## Task item
Answer these questions using the wrestling review.
1. What rating does the opening match receive?
2. Who is on commentary for Hangman Page vs. Brian Cage?
3. What move finishes Cage, and at what time?

## Text block
═══

Rating: B. This was a very high energy opener and, in case they weren’t fired up enough already, got the crowd even more into things. Deeb felt like she was tested here and that’s how a hot title defense should feel. Riho losing isn’t going to hurt her and it does a lot for Riho, so well done all around with a heck of a warm up match.
Jim Ross gets his big introduction.
Hangman Page vs. Brian Cage
Taz is on commentary and Cage has I believe Terminator inspired gear. Page charges right at him to start hammering away but gets shoved off with raw power. What looked like a powerbomb is broken up and Page slugs away again, with Cage bailing to the floor. This time Page is right there with a big dive but Cage powerbombs him into the post.
Back in and a jumping knee rocks Page again and there’s a hard whip into the corner. A crucifix bomb gets two on Page but he ducks a clothesline. Page Cactus Clotheslines him out to the floor and pops back up for a middle rope moonsault to hit Cage again. Back in and Page snaps off a top rope hurricanrana for two but a superbomb is blocked.
A discus forearm gets two on Cage but Deadeye is countered as well. Cage puts him in a fireman’s carry and flips him into a hot shot (with one arm, because of course), setting up a superplex onto the apron. Back in and Cage tries his own Buckshot Lariat but slips a bit, allowing Page to hit an F5. The real Buckshot is countered into a German suplex and a discus lariat blasts Page again. A helicopter bomb gives Cage two and here is Team Taz. Hook distracts the referee so Ricky Starks can slide in the FTW Title. Cage tosses it right back and the Buckshot Lariat finishes Cage at 12:07.

═══

## Data extract
Computed values

GeSi₃O₈ (C2/m, No. 12), Al at the Si position (Al_Si) (site 2 of 2), 11.1% Al-doped by DFT (PBEsol) -> unit-cell parameter a 8.533 Å, b lattice parameter 5.491 Å, unit cell dimension c 4.273 Å, mean distance between the dopant and its 6 nearest neighbours 1.870 Å, change in cell volume per atom 1.262 %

═══

## Completed task
1. B
2. Taz
3. The Buckshot Lariat, at 12:07